### EXTRACT TO READ:
= = =

Life is felt. Life is a touching.
To quote a much more obscure, lesser known and deeply misunderstood author:
We do well to remember also, that the person before us is poetry made flesh. That they are worlds unto themselves. And that worlds collide and intermingle and touch. That souls are porous and we are the poorer for not taking on the mind of the adventurer, the fool that takes the leap of faith, stepping out into the worlds around us, allowing those worlds to move through us, in wonder and awe and reverence. - HermetiCat
“That place of touching becomes the focus point. The point of desire or love or interest between souls, between God and Man, Heaven and Earth; between the myriad polarities of reality.”
Tears and Rapture
Now we come to tears. If rain is the marriage of the telluric and the sidereal then tears are the same, micro-cosmically speaking, for the man.
Klages:
Symbol of the highest rapture: the tear that bursts forth uncontrollably; the tear that ‘overflows’ the eye.
Symbol of highest rapture! And what is the highest rapture other than the touching of souls. The marriage of earth and heaven, the telluric and the sidereal. The Heiros Gamos of the polarity of life - is life.
Valentin Tomberg has this to say of tears:
Christian mysticism speaks also of the "gift of tears"— as a precious gift of divine grace. … Thus the outer characteristic of those who choose the other mystical way, that of the God of love, is that they have the "gift of tears". This is in keeping with the very essence of their mystical experience. Their union with the Divine is not the absorption of their being by Divine Being, but rather the experience of the breath of Divine Love, the illumination by Divine Love, and the warmth of Divine Love. The soul which receives this undergoes such a miraculous experience that it cries. In this mystical experience fire meets with FIRE, Then nothing is extinguished in the human personality but, on the contrary, everything is set ablaze. This is the experience of "legitimate twofoldness" or the union of two separate substances in one sole essence. The substances remain separate as long as they are bereft of that which is the most precious in all existence: free alliance in love. … And this is why all those who have chosen the way of depersonalisation are unable to cry and why they have dry eyes for ever. For it is the personality which cries and which alone is capable of the "gift of tears".

= = =

### PROBLEM 1:
The passage on tears and rapture describes union with the Divine as an experience of three things belonging to Divine Love. List all three.
### PROBLEM 2:
Answer these short questions from the passage on tears and rapture.
(a) Under whose name does the quotation about "poetry made flesh" appear?
(b) Rain is called the marriage of which two things?
(c) What kind of eyes do those who have chosen the way of depersonalisation have for ever?

= = =

Calculated properties

According to DFT (r2SCAN), SrGa2P2 in P63/mmc has a distance to the next valence band of 1.35 eV.

According to r2SCAN+rVV10, Cs2NaLuAs2 in Ibam has a field gradient Vzz (As) of 6.99 ×10²¹ V/m², a field gradient's asymmetry (As) of 0.26, a quadrupole coupling size (As) of 52.6 MHz and a highest NQR line (As) of 26.6 MHz.

At the DFT (r2SCAN) level, Ca2MgAu3Al4 in P-4m2 shows a nearest neighbours (Au–Al) of 2.51 Å, a nearest neighbours (Mg–Al) of 2.71 Å and a nearest neighbours (Ca–Al) of 3.26 Å.

At the r2SCAN shifted to the HSE06 gap level, CsMgCoH6 in P312 shows an onset of direct absorption at 1 per μm of 4.31 eV, a calculated onset above band gap of 0.14 eV, an onset of direct absorption at 10 per μm of 5.65 eV, a direct absorption at 589 nm of 0.00 per μm and an efficiency of an ideal solar cell 0.5 μm thick by direct absorption of 0.0 %.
DFT results

Within HSEsol, ordered AlP0.5As0.5 (P-4m2) is found to have a calculated bandgap of 1.8 eV.
Within revPBE, HfSiC2 (P3m1) (ε_biax = +0.8% in the (0001) plane) is found to have a directionally averaged hole effective mass (harmonic mean) of 1.411 mₑ, an elastic strain energy of 1.257 meV atom⁻¹ and an average in-plane normal stress (+ tensile, − compressive) of 1.881 GPa.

At the DFT-LDA level, Hf2TiMnAl3 (space group P6mm) shows a total magnetic moment per atom of 0.0 Bohr magnetons per atom.

According to PET-MAD-S 1.6 (machine-learned potential), zinc-blende ZnSe (space group F-43m) ((110) in-plane biaxial strain of +1%) has an average lattice thermal conductivity at 300 K of 20.70 W m-1 K-1 and an average lattice thermal conductivity of the isotopically pure crystal at 300 K of 22.16 W m-1 K-1. In experiments on unstrained ZnSe (F-43m), the thermal conductivity is 18 W/(m K) (polycrystal, CVD).

At the r2SCAN meta-GGA level, TiIrRhPt (space group Pmmm) (under uniaxial strain of -1.5% in the [100] direction) shows a density of electronic states g(E) within roughly 0.2 eV on either side of the Fermi level of 0.437 states/eV per atom, an average electron speed at the Fermi level of 5.737 10⁵ m/s, an elastic strain energy of 3.079 meV per atom and a uniaxial stress (tension positive) of -4.646 GPa.

At the r2SCAN meta-GGA level, Zr3ScAg4 (space group I4mm) (remark: without LO-TO splitting) shows an ω_max(Γ) of 231 1/cm.

At the HLE16 level, Ba2Bi2O2Se3 (space group C2/m) (remark: doubtful) shows a hole effective mass (harmonic mean over directions) of 0.627 mₑ.

According to HSE06 hybrid DFT, RbAgC2 (space group P4/mmm) has a minimum optical phonon frequency ω_min at the Γ point (imaginary modes negative) of 44.59 1/cm.

At the r2SCAN meta-GGA level, ScVO4 (space group P2/c) (external pressure of 6 GPa) shows an average volume per atom of 10 Å3/atom. Experimentally, ScVO4 (I41/amd) at ambient pressure has a volume of 11.72 Å³/atom (diffraction).

At the r2SCAN meta-GGA level, SrGe2 (space group I41/amd) shows an enthalpy of formation of -0.5 eV atom⁻¹.

At the PBE0 level, NaAlAsH (space group P63mc) (at 6 GPa) (remark: without LO-TO splitting) shows an ω_max(Γ) of 1769 1/cm.

At the r2SCAN meta-GGA level, Ag2Ga2S3Te (space group C2) (-3% biaxial strain in the (001) plane) (remark: without LO-TO splitting) shows an ω_max(Γ) of 359 1/cm.

According to GGA-PBEsol, ordered Sc0.75Al0.25N (space group I4/mmm) has a calculated min. direct gap of 0.247 eV.

At the DSH+SOC level, Rb2MgZnSTe2 (space group Cm) shows a calculated Eg of 3.6 eV.

At the SevenNet-l3i5 (machine-learned potential) level, YScNi4Ga2 (space group P-6m2) shows a VRH shear modulus G of 39.57 GPa, a VRH Young's modulus of 106.9 GPa, an elastic stiffness c11 of 191.8 GPa, an elastic stiffness c12 of 108.7 GPa, an elastic stiffness c13 of 84.98 GPa and an elastic stiffness c33 of 148.4 GPa.

At the rMS-RPBEl level, ordered CaAl0.5In1.5O4 (space group Pm) shows a CBM effective mass of 0.33 mₑ.

At the DFT-LDA level, VGa (space group Cmcm) (+0.75% biaxial strain in the (001) plane) shows a density of electronic states g(E) within roughly 0.2 eV on either side of the Fermi level of 0.600 states/eV per atom, an average electron speed at the Fermi level of 2.715 10⁵ m/s, an elastic strain energy of 1.186 meV per atom and a mean in-plane stress (negative in compression) of 1.648 GPa.

According to DFT-LDA, WTiSi2 (space group P4mm) (constrained to the WMoSi2 lattice) has a density of electronic states g(E) within roughly 0.2 eV on either side of the Fermi level of 0.498 states/eV per atom and an average electron speed at the Fermi level of 4.851 10⁵ m/s.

DFT results

When a two-dimensional structure of stannous oxide is calculated with HSE06@PBE, the ionization potential is 6.03 eV.
We ran GGA-PBE on a two-dimensional structure of ordered Bi2S1.5Te1.5 (+2% in-plane uniaxial strain perpendicular to the shortest lattice vector) (remark: doubtful) and found that its ionization potential is 5.32 eV.
We ran HSE06@PBE on a two-dimensional structure of tungsten diselenide and found that its ionization potential is 5.32 eV.
We ran HSE03 on a sheet of W2SSe3 (remark: doubtful) and found that its ionization potential is 5.36 eV.
We ran HSE06@PBE on a two-dimensional structure of tungsten telluride and found that its ionization potential is 4.83 eV.
We ran GGA-PBEsol on a sheet of GeSe and found that its ionization potential is 4.30 eV.
We ran revPBE on a two-dimensional structure of tin monoselenide (-2% in-plane biaxial strain) (remark: doubtful: the cell's symmetry or starting geometry may have kept it from a lower structure) and found that its ionization potential is 4.08 eV.
When a sheet of ScGe2SbS5 (+1% biaxial strain in its plane) is calculated with RPBE (remark: doubtful), the ionization potential is 6.38 eV.
We ran revPBE+SOC on a two-dimensional structure of molybdenum ditelluride and found that its ionization potential is 4.64 eV.
When a two-dimensional structure of W2MoS5Se is calculated with GGA-PBEsol (remark: doubtful), the ionization potential is 5.82 eV.
We ran PBE+D4 on a two-dimensional structure of BiSbTe3 (-1.5% in-plane uniaxial strain perpendicular to the shortest lattice vector) and found that its ionization potential is 5.05 eV.
We ran TPSS on a two-dimensional structure of nickel(II) fluoride and found that its ionization potential is 7.45 eV.
We ran HSE06+D3(BJ) on a two-dimensional structure of diindium tritelluride and found that its ionization potential is 5.35 eV.
We ran GGA-PBEsol on a sheet of Sb4Se3Te3 (+3% biaxial strain in its plane) and found that its ionization potential is 5.34 eV.
We ran r2SCAN+rVV10 on a two-dimensional structure of HfSSe (-1% in-plane biaxial strain) and found that its ionization potential is 6.05 eV.
When a two-dimensional structure of Ga3Te2Se is calculated with GGA-PBE (remark: doubtful), the ionization potential is 5.24 eV.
Computed values

crystal; symmetry; experiment; theory; atomic volume [A^3/atom]
zinc blende mercury(II) selenide; F4̄3m, cubic; volume 28.07 Å³/atom (diffraction); LAK; 31.5
In3AlP3As; Aem2; -; PET-MAD-S 1.6 (machine-learned potential); 24.9
zinc blende indium monophosphide; -; volume 25.41 Å³/atom (diffraction); GFN1-xTB (tight binding); 26.7
Ni₅Pt₃GeSi₇; Pm, monoclinic; -; r2SCAN; 13.3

DFT results

We ran r2SCAN on SrCaO<sub>2</sub> (space group P4/mmm) (remark: without LO-TO splitting) and found that its maximum zone-center phonon frequency (no LO-TO splitting) is 386 cm-1.

When Gd2HfO5 (space group C2/c) is calculated with r2SCAN (remark: without LO-TO splitting), the maximum zone-center phonon frequency (no LO-TO splitting) is 713 cm-1.

When Ba3TmRu2O9 (space group P63/mmc) is calculated with r2SCAN (remark: without LO-TO splitting), the maximum zone-center phonon frequency (no LO-TO splitting) is 796 cm-1.

When Ca<sub>2</sub>YAgS<sub>4</sub> (space group P2/m) is calculated with r2SCAN (remark: without LO-TO splitting), the maximum zone-center phonon frequency (no LO-TO splitting) is 296 cm-1.

We ran r2SCAN+U on Bi<sub>2</sub>NiO<sub>6</sub> (space group Pnnm) (remark: without LO-TO splitting) and found that its maximum zone-center phonon frequency (no LO-TO splitting) is 603 cm-1.

When Ga2Ti7O6 (space group C2/m) is calculated with r2SCAN (remark: without LO-TO splitting), the maximum zone-center phonon frequency (no LO-TO splitting) is 690 cm-1.

We ran r2SCAN on Ag2MnSnS4 (space group Pmn21) (remark: without LO-TO splitting) and found that its maximum zone-center phonon frequency (no LO-TO splitting) is 343 cm-1.

When Bi2Mg4O9 (space group P-3c1) is calculated with r2SCAN (remark: without LO-TO splitting), the maximum zone-center phonon frequency (no LO-TO splitting) is 646 cm-1.

When CaFeTeO<sub>6</sub> (space group P-31c) is calculated with r2SCAN+U (remark: Force constants that were fitted to randomly displaced supercells do give a clearly imaginary mode, which these waves may have missed; without LO-TO splitting), the maximum zone-center phonon frequency (no LO-TO splitting) is 725 cm-1.

When Sr<sub>3</sub>MnN<sub>3</sub> (space group P6<sub>3</sub>/m) is calculated with r2SCAN (remark: without LO-TO splitting), the maximum zone-center phonon frequency (no LO-TO splitting) is 692 cm-1.

When Sr<sub>3</sub>Sn<sub>2</sub>VO<sub>9</sub> (space group C2/m) is calculated with r2SCAN+U (remark: has imaginary modes; without LO-TO splitting), the maximum zone-center phonon frequency (no LO-TO splitting) is 831 cm-1.

We ran r2SCAN+U on SrCuNiF<sub>6</sub> (space group C2) (remark: has imaginary modes; without LO-TO splitting) and found that its maximum zone-center phonon frequency (no LO-TO splitting) is 467 cm-1.

We ran r2SCAN on K2NiP2 (space group Cmcm) (remark: without LO-TO splitting) and found that its maximum zone-center phonon frequency (no LO-TO splitting) is 503 cm-1.

We ran r2SCAN on Ba<sub>3</sub>SiO<sub>5</sub> (space group I4/mcm) (remark: without LO-TO splitting) and found that its maximum zone-center phonon frequency (no LO-TO splitting) is 898 cm-1.

When Ag<sub>2</sub>BiCuF<sub>8</sub> (space group P-1) is calculated with r2SCAN (remark: has imaginary modes; without LO-TO splitting), the maximum zone-center phonon frequency (no LO-TO splitting) is 486 cm-1.

When triclinic WO<sub>3</sub> is calculated with r2SCAN (remark: without LO-TO splitting), the maximum zone-center phonon frequency (no LO-TO splitting) is 1074 cm-1.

Computed values

Task: estimate the DFT (r2SCAN) result for tetragonal CsHgS (I4/mmm).
Answer: formation energy from the elements -0.80 eV atom⁻¹

Q: What does at 0 K, r2SCAN give for monoclinic RbWO3F (Cm)?
A: The largest component of the clamped Pockels tensor is 62.38 pm/V, the clamped n³r along the optimal direction is 489.1 pm/V and the highest ratio of constant-strain n³r to relative permittivity along the field is 18.21 pm/V.

Q: What does hybrid DFT (HSE06) give for hexagonal MoFeP2 (P63/mmc)?
A: The calculated band-gap energy is 0.00 eV.

Task: estimate the DFT (LDA) result for tetragonal InBi (P4/nmm).
Answer: net magnetic moment μ 0.00 μB/atom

= = =

### ANSWER BOX 1:
- the breath of Divine Love
- the illumination by Divine Love
- the warmth of Divine Love

### ANSWER BOX 2:
(a) The quotation appears under the name HermetiCat.
(b) Rain is called the marriage of the telluric and the sidereal.
(c) They have dry eyes for ever.